REQUIRED ACTIONS:
[1] Using the email thread on subtracting an orbital character, answer these questions.
(a) What valence bottom does the generated in2c(eece) file have?
(b) What kind of system is being studied, according to the message that opens with "Dear all"?
(c) Which command appears in the message from Peter Blaha?
[2] List every person who is thanked by name inside parentheses in the email thread on subtracting an orbital character, writing each name as it appears there, with any title.

DOCUMENT EXCERPT:
[Wien] How to subtract a particular orbital character from a valence electronic density?

Martin Gmitra martin.gmitra at gmail.com
Wed Jul 23 08:29:51 UTC 2014


Dear Pavel,

Thanks for your message.

Just a short question, is the -eece compatible with the -all emin emax option?

I see that x script generates in2c(eece) file with -12Ry for valence
bottom and manual modification of the input yields lapw2 to crash
while reading weights files (I think I need to modify the defs to
point to weightsoup/dn).

Best wishes to Prague!
Martin


On Wed, Jul 23, 2014 at 8:10 AM, novakp <novakp at fzu.cz> wrote:
> On 2014-07-22 16:43, Martin Gmitra wrote:
>>
>> Dear all,
>>
>> Thanks for your replays. The system we study is a
>> semiconductor/ferromagnet heterostructure (slab) with spin-orbit and
>> spin-polarization included. We think that separation of d and s
>> orbital contribution to the electronic (density of) states around
>> Fermi level would help us to understand difference in FMR and lateral
>> transport experiments. The experiments are differently sensitive to
>> the two-fold and four-fold symmetry of the system as the number of the
>> ferromagnet layers grows. We think that the experiments are
>> differently sensitive to the d and s electrons.
>>
>> The slab contains many electrons therefore wannierization might be
>> rather difficult task (thanks to Ellias). The case.sigma subtraction
>> simply removes symmetric say d orbitals while the quantity of interest
>> Integral[rho(x,y,z) - rho(y,x,z)]dxdy remains untouched (thanks for
>> hints to prof. Blaha). The s*d density separation is in our case
>> crucial, therefore I guess, we can not play with the LM components
>> (thanks for suggestion to prof. Marks). The other suggestion going
>> through the lapw2/qtl and patching it to the filvec is not clear for
>> me. I think that a possible way would be to do an LM decomposition of
>> the (selected) partial charges and write them to case.clmval. I see in
>> the code that similar information is stored in help files, or?
>>
>> Best,
>> Martin
>> Uni Regensburg
>>
>>
>> On Tue, Jul 22, 2014 at 1:25 PM, Peter Blaha
>> <pblaha at theochem.tuwien.ac.at> wrote:
>>>
>>> I'm not really sure what the purpose of this exercise should be, but
>>> anyway:
>>>
>>> x lapw2 -all e1 e2
>>>
>>> check case.output2 (case.scf2) the :QTLxxx lines, which list the partial
>>> charges of s,p,d,.. like charge.

DATA FOR REVIEW:
Simulation summary

* ε-Ag$_{3}$Sn (No. 59), +1.6% biaxial strain in the (001) plane, other dimensions held: PET-OMAD-S (machine-learned potential) ΔE vs. the undeformed cell 5.196 meV/atom, avg. in-plane stress (+ = tension) 2.719 GPa
* SbGaAl6N8 (Pm): r2SCAN+rVV10 D(E) averaged from about 0.4 eV below to about 0.4 eV above E$_{F}$ 0.061 states/eV per atom
* manganese(II) sulfide (No. 194), -1.2% uniaxial strain along [0001]: GGA-PBE volume 16.0 Å3/atom [experiment: unstrained MnS (F-43m): volume = 21.95 Å³/atom (diffraction)]
* TaMo$_{3}$SeTe$_{7}$ (No. 156): rev-vdW-DF2 E$_{f}$ -0.30 eV/atom
* In4Ga2P3As3 (Cm), +2% uniaxial strain along [001]: r²SCAN a 13.72 Å, lattice parameter b 4.104 Å, lattice constant c 11.97 Å, ρ 5.020 g/cm³, nearest-neighbor distance averaged over all atoms 2.467 Å, shortest P–neighbor distance in the first coordination shell 2.368 Å
* cubic Laves phase HfZn$_{2}$: r²SCAN D(E) averaged from about 0.2 eV below to about 0.2 eV above E$_{F}$ 1.036 states/eV per atom, G$_{VRH}$ 68.16 GPa, E$_{VRH}$ 172.5 GPa, c$_{11}$ 212.7 GPa, c$_{12}$ 77.31 GPa, c$_{44}$ 68.47 GPa
* gallium antimonide: PET-OMAD-S (machine-learned potential) G$_{VRH}$ 26.04 GPa, E$_{VRH}$ 66.15 GPa, c$_{11}$ 70.71 GPa, c$_{12}$ 36.60 GPa, c$_{44}$ 34.59 GPa, isotropic Poisson ratio (VRH) 0.270 [experiment: shear modulus = 35.4 GPa (zincblende, isotropic polycrystal average), Young's modulus = 85 GPa (polycrystal, 298 K), C11 = 88.34 GPa (cubic), C12 = 40.23 GPa (single crystal, 300 K), C44 = 43.16 GPa (298 K, ultrasonic wave velocities), Poisson's ratio = 0.248 (isotropic average of measured elastic constants)]
* Zn$_{6}$WO$_{8}$ (No. 225): SevenNet-l3i5 (machine-learned potential) (remark: without LO-TO splitting) highest-frequency Γ mode without LO–TO splitting 614 cm-1
* cobalt antimony sulfide (No. 198): GW (G₀W₀@PBE) calculated energy gap 0.88 eV [experiment: CoSbS (Pbca): band gap = 0.62 eV (single crystal, 10 K, absorption edge in optical conductivity)]
* Sc$_{4}$InBN$_{6}$ (No. 156): r2SCAN+rVV10 volume 13.3 Å3/atom
* B$_{2}$AlSb$_{3}$ (No. 44): r²SCAN incompressibility 82 GPa
* InGa$_{3}$Al$_{2}$N$_{6}$ (No. 8): MACE-MPA-0 (machine-learned potential) E$_{f}$ -0.72 eV/atom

* initially bare TiN(100), after replacing 1.4 N per nm² by 3 Cl each, 0.71 nm² cell: r²SCAN+rVV10 (remark: from a provisional projection) mean ICOHP of the intact back bonds to N before the modification (surface Ti bonded to 1 Cl of the added atoms) -3.54 eV, mean ICOHP of the intact back bonds to N after the modification (surface Ti bonded to 1 Cl of the added atoms) -3.49 eV
* initially clean cubic TaN(100) after adsorption of 20.8 F atoms per nm², 0.77 nm² cell: r²SCAN+rVV10 (remark: a rebuilt layer, which a real surface needn't reach; from a provisional projection; r2SCAN+rVV10's magnetism here may be an artefact; the slab may be too thin; the starting surface has a lower form) mean ICOHP of the intact back bonds to N before the modification (lifted surface Ta bonded to 1 F of the added atoms) -3.29 eV, mean ICOHP of the intact back bonds to N after the modification (lifted surface Ta bonded to 1 F of the added atoms) -4.01 eV
* initially bare AlN(10-10), after replacing 3.2 N per nm² by 3 Br each, 0.93 nm² cell: r²SCAN+rVV10 (remark: a rebuilt layer, which a real surface needn't reach; from a provisional projection) mean ICOHP of the intact back bonds to N before the modification (surface Al bonded to 1 Br of the added atoms) -5.92 eV, mean ICOHP of the intact back bonds to N after the modification (surface Al bonded to 1 Br of the added atoms) -5.79 eV
* F-exchanged β-Si3N4(0001) (initially 6.0 OH and 6.0 NH per nm², 4.0 OH per nm² replaced by F), 1.50 nm² cell: r²SCAN+rVV10 (remark: from a provisional projection; the starting surface has a lower form) mean ICOHP of the intact back bonds to N before the modification (surface Si bonded to 1 F of the added atoms) -8.18 eV, mean ICOHP of the intact back bonds to N after the modification (surface Si bonded to 1 F of the added atoms) -8.37 eV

DFT results

compound; space group; system; functional; remark; result
Nd2Si2O7; Fd-3m; -; r2SCAN; -; formation energy -3.1 eV/atom
trigonal Er2AsBr2; P-3m1, no. 164; -; r2SCAN+rVV10; -; exfoliation energy 14.32 meV/Å²
orthorhombic GdCoGa2; Cmcm, no. 63; -; r2SCAN; -; formation energy -0.5 eV/atom
orthorhombic Sr3SnH2; Cmcm, no. 63; -; HSE06; -; computed band gap 0.6 eV
orthorhombic SrDyCuSe3; Pnma, no. 62; -; r2SCAN; -; bulk modulus 51 GPa
monoclinic U2O5 (diuranium pentoxide); C2/c, no. 15; -; r2SCAN; -; net magnetic moment 0.0 μB/atom
monoclinic Ni3IrGe4; Pm, no. 6; -; r2SCAN; -; "shear modulus 75 GPa; Young's modulus 194 GPa"
Zr2SiN; P63/mmc; (10-10) surface; r2SCAN; -; work function 3.3 eV
Sr5Ga3; I4/mcm; -; r2SCAN; -; "density 3.79 g/cm³; energy above competing phases 12 meV/atom; cohesive energy 2.56 eV/atom; states at Fermi level 0.57 per eV per atom"
Nd2As4O9; P-1; (100) surface; r2SCAN; 4f levels left out; ionization energy 5.9 eV
rhombohedral HfFe3Co8Ga4; R-3m, no. 166; -; r2SCAN; -; "density 9.53 g/cm³; energy above competing phases 34 meV/atom; cohesive energy 4.62 eV/atom; states at Fermi level 0.41 per eV per atom"
monoclinic Tm2Si9B36C; Cm, no. 8; -; r2SCAN; -; bulk modulus 174 GPa
cubic La3SbI3; I4132, no. 214; (110) slab; r2SCAN; -; surface energy 0.4 J/m2
Ni3SiB; C2/m; (100) surface, no spin; r2SCAN; -; surface energy 1.9 J/m2
tetragonal BeGeN2; I-42d, no. 122; (111) slab; r2SCAN; may be polar; surface energy 2.9 J/m2
orthorhombic CaBi2O(BO3)2; Pnma, no. 62; -; HSE06 with spin-orbit coupling; -; "band gap with spin-orbit coupling in HSE06 4.02 eV; spin splitting at the valence edge in HSE06 0.000 meV; linear coefficient of the valence edge's spin splitting in HSE06 0.00 eV Å; share of Rashba's pattern in the valence edge's spins in HSE06 0.00 %; spin splitting at the conduction edge in HSE06 0.000 meV; linear coefficient of the conduction edge's spin splitting in HSE06 0.00 eV Å"
tetragonal Hf4PdAg; P4/mmm, no. 123; -; r2SCAN; -; "surface energy of the lowest termination of the easiest face 1.12 J/m²; work function of the lowest termination of the easiest face 3.94 eV"
tetragonal Zr3Ru4Ga; P4/mmm, no. 123; -; PBEsol; -; volume 16 Å³/atom
triclinic Na32Mn7O28(CO4); P1, no. 1; -; r2SCAN+U; -; volume 13 Å³/atom
trigonal AgScSe2; P-3m1, no. 164; -; r2SCAN+rVV10; -; net magnetic moment 0.0 μB/atom
melilite-type Ba2CoGe2O7; -; (201) slab; r2SCAN; -; surface energy 0.8 J/m2
tetragonal Ta3Mo4; I4/mmm, no. 139; -; RPBE; -; adsorption energy of O by RPBE -1.99 eV
ilmenite NaBiO3; R-3; -; r2SCAN, without spin-orbit coupling, over all directions; -; mean electron effective mass 0.41 m_e
hexagonal Zr2TiN; P63/mmc, no. 194; (20-21) slab; r2SCAN; -; surface energy 1.7 J/m2
spinel Y2MgTe4; -; -; G0W0 with spin-orbit coupling; -; computed band gap 1.7 eV
triclinic Sr8LaZr7O24; P-1, no. 2; -; r2SCAN0; the magnetic order is undecided; "largest atomic moment 0.23 μB; magnetisation 0.02 T; lead of parallel spins over the best other order 0.0 meV per magnetic atom"
rhombohedral ZnAl; R-3m, no. 166; (10-11) slab; r2SCAN; -; surface energy 0.8 J/m2
triclinic Ca7VMo8O32; P1, no. 1; -; r2SCANh; -; formation energy -2.7 eV/atom
ilmenite-type manganese metastannate; -; -; r2SCAN; -; "density 6.12 g/cm³; energy above competing phases 33 meV/atom; cohesive energy 4.88 eV/atom"
α-gallium telluride; -; -; vdW-DF3-opt2; -; step in the vacuum level across a free layer 0.00 eV
trigonal CaMgPt2P2; P-3m1, no. 164; (010) slab; r2SCAN; perhaps lowered by a distortion; surface energy 0.9 J/m2
orthorhombic CoNi2; Immm, no. 71; boron interstitial defect; r2SCAN; -; "binding energy of one added B atom -0.61 eV; volume that one added B atom takes up 8.2 Å³; change of the cell's net moment with one B atom added -1.44 μB"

According to DFT-PBEsol, Ac₂HfN₂O₂ in #139 has a bulk modulus B of 158 GPa.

optB88-vdW gives Ti2Co3Ir3 (R-3m) a near-Fermi-level density of states (DOS, window half-width ≈ 0.4 eV) of 1.169 states/eV per atom.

OUTPUTS BY TASK:
[1]
(a) The valence bottom is -12Ry.
(b) It is a semiconductor/ferromagnet heterostructure (slab) with spin-orbit and spin-polarization included.
(c) The command is "x lapw2 -all e1 e2".

[2]
- Ellias
- prof. Blaha
- prof. Marks